The information on `/login` should probably be on / so I can read somewhere what "Stateless authentication microservice" actually means.

Also maybe a sentence why this is neat and should be used...


"Stateless authentication microservice" has only one possible meaning to me. Did you want to ask something more specific, or do you just not know what those (common) words mean?


The me it means... nothing specific.

It tells me that is has something to do with login, "without state" (whatever this means in this context) and that it is somehow not a "big service" but very "micro", so probably independent. Stateless and microservice can mean so many things.


Those words have one meaning each.

A microservice is a service that does only one thing, and does it simply.

Something stateless doesn't keep state - after an interaction with a client, nothing has changed in the service itself.

A stateless authentication microservice is something I would expect to run, listen on a port for some sort of authentication credentials, and return either some sort of authorizarion token or an authentication error.

I don't see where the confusion comes from.


Obviously it comes from you being so much smarter than me.


Would be great if you could create an issue and write some more details about your requirement.


Does "put information about the service on the front page" really require a ticket?


It doesn't.

Asking to do a pull request or create an issue is just a polite way of saying fuck off.

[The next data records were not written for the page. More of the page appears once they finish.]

Compound  Symmetry  Functional  Mean sound speed [km s⁻¹]
Ca(NH3)(BH4)2  I4/mmm, No. 139  ML-r²SCAN  3.53
SrAuZnIr2  I-4m2, No. 119  ML-r²SCAN  1.91
B8AtH12SeBr  Cc, No. 9  ML-r2SCAN+rVV10  1.55
SrVCoTeO8  Pmc2_1, No. 26  ML-r2SCAN+U  3.58
Ba4Ag2MgAl  R-3m, No. 166  ML-r²SCAN  1.69
CaYGa3OS6  P2_1, No. 4  ML-r²SCAN  3.31
Er2OS2  P6_3mc, No. 186  ML-r2SCAN+rVV10  2.80
NiHf3O8  R-3m  ML-r2SCAN+rVV10  3.42
Mn5Pa(PO4)6  P1  ML-r2SCAN+U  3.63
Pt6VPd  I4/mmm, No. 139  ML-r²SCAN  2.46
Ca2Ru3Sn  R-3m, No. 166  ML-r²SCAN  2.78
Ga2FeNi2Pt  P2_1/m, No. 11  ML-r²SCAN  2.53
P2CuB  Cmcm, No. 63  ML-r²SCAN  4.38
MgZn2Cr3Ni4Rh2  P-3m1, No. 164  ML-r²SCAN  3.36
Y8Ga2Fe3Se6O5  R3m  ML-r²SCAN  3.11
Li4Ca3(PO4)3Br  P-43n, No. 218  ML-r²SCAN  3.89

ML estimates

PaTlO3 (space group P-31c) by ML-r2SCAN+rVV10 -> c-axis hole effective mass 0.73 m0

# Learned estimates of DFT results for real and hypothetical materials

CsK2SbS15 [P-1, no. 2], substitutional nitrogen impurity at the sulfur site / ML-r²SCAN+rVV10 with HSE06 band edges (remark: further charges may be stable) / acceptor ionization energy (−/0) 1.33 eV
PtSrO3 [P2/c, no. 13], (001) face, from the bulk band edges / ML-hybrid DFT (HSE06) / valence band maximum below the vacuum level 5.55 eV
ZrCo4Ir [P4/mmm] / ML-r²SCAN, quasi-harmonic to first order / mean linear thermal expansion coefficient at room temperature from r2SCAN 8.8 ppm/°C
RbCuAgIrF12 [P-1, no. 2] / ML-hybrid DFT (HSE06) / high-frequency dielectric constant ε∞ 3.11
# Neural-network predictions for materials that may not exist

According to ML-r²SCAN+rVV10, Sr2GaCuSO3 (P63) has an elastic shear modulus of 45 GPa.
According to ML-r2SCAN meta-GGA, ordered Ba0.5Ca0.5Ir2GaSi (Amm2) has a compression modulus of 88 GPa.
According to an ML model of a learned potential, silicon magnesium oxynitride glass (Mg/(Si+Mg) = 0.39, N/(N+O) = 0.29) has a ρ_mass of 2.7 g/cc.
According to ML-r²SCAN+rVV10, tetragonal NbGa3 (101)/hexagonal WN (0001) (remark: this method failed a lab check) has a work of separation of 4.8 J m-2.
At the ML-r2SCAN meta-GGA level, the (100) surface of Pt2MnGe (Fm-3m) shows an electron work function of 4.7 eV.
At the ML-HSE06 hybrid DFT level, O on S's site in MgAgScS3 (P21/m) (remark: further charges may be stable) shows a (-/0) defect level above the top of the valence band of 2.0 eV.
At the ML-r2SCAN meta-GGA level, CaSnSe3 (R-3) shows an elastic shear modulus of 20 GPa.
According to ML-r²SCAN+rVV10, ordered K0.5Na0.5BiSe2 (P-1) has a predicted band gap of 1.4 eV.
At the ML-r2SCAN meta-GGA level, Rb2KCa2F7 (I4/mmm) shows a CBM effective mass of 0.6 m0.
According to ML-r²SCAN+rVV10, amorphous Y49Hf44Ta7 oxide (remark: a learned potential made the glass) has a Young's modulus E of 128 GPa.
At the ML-r²SCAN, quasi-harmonic to first order level, YGaHg3S3 (Immm) shows an average linear CTE at room temperature (r2SCAN) of 20 10⁻⁶/K.
At the ML-r²SCAN+rVV10 level, Sn0.72In0.15Al0.13O1.86 glass (remark: a learned potential made the glass) shows a mass density ρ_m of 6.3 g/cc.
According to ML-r2SCAN meta-GGA, a (0 1 -1)-oriented Sr2Ca2Ta2GaFeO12 surface (P1) has a surface energy per unit area of 1.3 J m-2.
According to ML-HSE06 hybrid DFT, Mn3GeCl8 (R-3m) has a predicted band gap of 4.2 eV.
At the ML-r²SCAN+rVV10 level, cubic AgBr (110)/rhombohedral ScAlCO (01-12) (remark: this method failed a lab check) shows a work of separation of 1.1 J m-2.
According to ML-r²SCAN with HSE06's shift, amorphous Ti69Hf31 oxide (remark: a learned potential made the glass; this method failed a lab check) has a predicted Tauc-plot optical bandgap of 4.1 eV.
According to ML-HSE06 hybrid DFT, a N substitutional on O in In2ZnZrO6 (R3) (remark: further charges may be stable) has a (0/+) defect level above the top of the valence band of 1.2 eV.
At the ML-r2SCAN meta-GGA level, LaTiBi2O6 (P1) shows a CBM effective mass of 1.0 m0.
At the ML-r²SCAN with HSE06 band edges level, a N substitutional on P in BaP10 (Cmc21) (remark: further charges may be stable) shows a (-/0) defect level above the top of the valence band of 1.9 eV.
At the ML-r²SCAN+rVV10 level, the ML ZrSe2/W (110) interface shows an unrelaxed work of separation W_sep of 1.8 J m-2.
At the ML-r2SCAN meta-GGA level, lithium metaaluminate (LiAlO2) (I-42d) shows an ε(0) of 6.0.
At the ML-r²SCAN, without spin-orbit coupling, over all directions level, ordered NaI0.6Br0.4 (P63/mmc) shows a CBM effective mass of 0.3 m0.
According to ML-r²SCAN+rVV10, Hg4Sr3BeS8 (P2221) has a compression modulus of 47 GPa.
According to ML-HSE06 hybrid DFT, the (100) surface of BaCo2(P2O7)2 (P-1) (from the bulk band edges) has an E_vac − E_VBM of 9.4 eV.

Machine-learning estimates for real and hypothetical materials.

* HgCu2O2 (P41212): ML-r²SCAN+U bulk elastic modulus 65 GPa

Properties predicted by machine learning for possibly hypothetical materials.

With ML-HSE, we obtain for hexagonal In3Ta3O6(BO3)2 (P-62m) a predicted energy gap of 1.99 eV. Calculations on tetragonal NaCu2VSe4 (P-42m) with ML-r2SCAN and r2SCAN+rVV10 yield an electronic dielectric constant of 5.88. Calculations on monoclinic Be13H17BrO5S (P2_1) with ML-r2SCAN+rVV10 yield an effective mass of electrons of 1.17 m_e. With ML-r2SCAN+rVV10, we obtain for the (2 0 1) tetragonal calcium zirconate surface (I4/mcm) an ionization energy of 5.87 eV. With ML-DD-RSH-CAM, we obtain for a vacant S site in monoclinic Fr2VSe2S (C2/m) (remark: further charges may be stable) an acceptor ionization energy (-1/0) of 2.77 eV. Calculations on the Ga2AsP(001)–HfRh3 interface with ML-r2SCAN with HSE06 band edges (remark: this method failed a lab check) yield an Ec − EF at the interface of 0.99 eV. Calculations on monoclinic ordered Na0.5Li0.5MgCl3 (C2/c) with ML-r2SCAN+rVV10 yield a hole effective mass of 4.7 m_e. Calculations on a-ZrO2 with a crystalline AlOs metal gate, interfacial oxygen 4.5 nm⁻² with ML-r²SCAN (remark: a learned potential made the glass; this method failed a lab check) yield a WF_eff of 4.13 eV. Calculations on a-Al2O3 with an In3Ta metal gate with ML-r²SCAN (remark: a learned potential made the glass; this method failed a lab check) yield a WF_eff of 4.11 eV. Calculations on Al0.0625Ga0.9375As0.375P0.625/In0.125Ga0.875As0.3125P0.6875 on GaAs(001) with ML-HSE06 + SOC (remark: this method failed a lab check) yield an Ev(Al0.0625Ga0.9375As0.375P0.625) - Ev(In0.125Ga0.875As0.3125P0.6875) of 0.02 eV. Calculations on the interface between Au(001) and GeO2(110) (rutile type) with ML-r2SCAN+rVV10 with HSE06 band edges yield an Ec − EF at the interface of 0.50 eV. With ML-r2SCAN+rVV10, we obtain for amorphous 59TiO2-41MgO (mol%) (remark: a learned potential made the glass) an energy of formation ΔEf of -3.21 eV atom⁻¹.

Output of a DFT surrogate for materials that may not exist:

At the ML-r²SCAN+rVV10 with HSE06 band edges level, the interface between TiN(001) and GaN(11−20) shows a φBn of 0.8 eV.
According to ML-r²SCAN+rVV10 with HSE06 band edges, Re(0001) on LiGaO2(100) (β-NaFeO2 structure) has a φBn of 1.6 eV.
Al0.1875In0.8125As/Al0.5In0.5As heterojunction, (001) orientation, at the in-plane lattice constant of AlAs0.25Sb0.75 | ML-HSE06+SOC (remark: this method failed a lab check) | valence band offset of the first layer with respect to the second layer: 0.07 eV
AgIn2AsTe2 (space group I-4m2, No. 119) | ML-r2SCAN meta-GGA | electron band mass: 0.050 m_0
Te0.9Ta0.05Ga0.05 glass | ML-r2SCAN+D3 (remark: a learned potential made the glass) | E_form: 0.02 eV atom⁻¹
NaMgBi (space group P-62m, No. 189) | ML-r2SCAN+rVV10 | compression modulus: 31.7 GPa
AcCl3 (space group P63/m), S on Cl's site | ML-HSE06 hybrid DFT (remark: further charges may be stable) | charge-state transition level (1+/0) referenced to the VBM: 1.93 eV
(001)-oriented CsAgIn3 surface (space group I4mm, No. 107) | ML-RPBE | OH adsorption energy using the revised PBE functional of Hammer, Hansen and Nørskov: -0.59 eV
LiBa2CeSe5 (space group C2/m, No. 12) | ML-r2SCAN+rVV10 | electron band mass: 13.1 m_0
HgVO3F (space group P2_1/m, No. 11) | ML-r2SCAN meta-GGA (remark: without LO-TO splitting) | maximum zone-center phonon frequency (no LO-TO splitting): 952 cm-1
AgZn2SbS4 (space group I-42m, No. 121) | ML-r2SCAN meta-GGA | direction-averaged coefficient of linear thermal expansion (CLTE) at 300 K: 7.6 ppm/°C
Mn2WO5 (space group P-1, No. 2) | ML-r2SCAN+U (remark: without LO-TO splitting) | maximum zone-center phonon frequency (no LO-TO splitting): 886 cm-1
CdTc on a-ZrO2, with 7 interfacial O atoms per nm² | ML-r2SCAN meta-GGA (remark: a learned potential made the glass) | unrelaxed W_sep: 2.53 J/m²
Mn2(TeO3)Br2 (space group Pccn, No. 56), diffusion of interstitial Mn, ion charge: 2, path: the easiest | ML-r2SCAN+rVV10 on a learned potential's paths | migration energy: 1.19 eV
CaSi2GePt (space group I4mm, No. 107) | ML-r2SCAN meta-GGA | modulus of elasticity in shear: 42.5 GPa
(110)-oriented Cd6Sb2S8O surface (space group Pccn, No. 56), from the bulk band edges | ML-HSE06 hybrid DFT | IP: 6.39 eV
interface between TiN (001) and LaOBr (001) | ML-r2SCAN+rVV10 with HSE06 band edges | ΦBn: 0.48 eV
trirutile zinc antimonate, Li in an interstitial position | ML-DD-RSH-CAM (remark: further charges may be stable) | charge-state transition level (1+/0) referenced to the VBM: 4.08 eV
largely disordered Sc on a-Al2O3 | ML-r2SCAN meta-GGA (remark: a learned potential made the glass; this method failed a lab check) | Φm,eff: 3.33 eV
Ba2Cu3Al (space group Pmm2, No. 25) | ML-r2SCAN meta-GGA | compression modulus: 37.7 GPa
I4/mmm In (101) on top of R3m CsGeI3 (11-20), coincidence cell 2 | ML-r2SCAN+rVV10 (remark: this method failed a lab check) | work per unit area to separate the interface into two free surfaces: 0.23 J/m²
Ra3MgTa2O9 (space group P-3m1, No. 164) | ML-r2SCAN meta-GGA | mh: 2.30 m_0
P-6m2 InSe (0001) on top of Cmc2_1 Zn2PN3 (100) | ML-r2SCAN+rVV10 (remark: this method failed a lab check) | work per unit area to separate the interface into two free surfaces: 0.37 J/m²
interface between a-La0.9Ti0.1O0.94N0.4 and GaN | ML-r2SCAN with hybrid band edges (remark: a learned potential made the glass; this method failed a lab check) | conduction band offset of the insulator with respect to the semiconductor: 0.79 eV
(100)-oriented HgInAsSe surface (space group P-4m2, No. 115) | ML-r2SCAN meta-GGA | electron work function: 4.90 eV
(100)-oriented Hf2Ti4Bi3C3 surface (space group Pc, No. 7) | ML-r2SCAN meta-GGA | oxygen adsorption energy calculated with the r²SCAN functional: -1.89 eV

Nope, but a ticket helps them track it, helps make your request more durable, more likely to be developed into a higher resolution of detail, and ultimately more likely to be fulfilled.


Thanks, but I know what trouble tickets are.


A response to request for detail with a request for detail...

Perhaps you could describe what details you would like to see in the issue? :)

---

In seriousness, noobish me would like to understand more what this is and when I should use it.


I actually didn't know that the repo also includes the website (in `/example/nextjs/pages/index.js`) that was linked here.

There you go: https://github.com/lipp/login-with/issues/25


So what's exactly the use case for this? I'm not entirely sure.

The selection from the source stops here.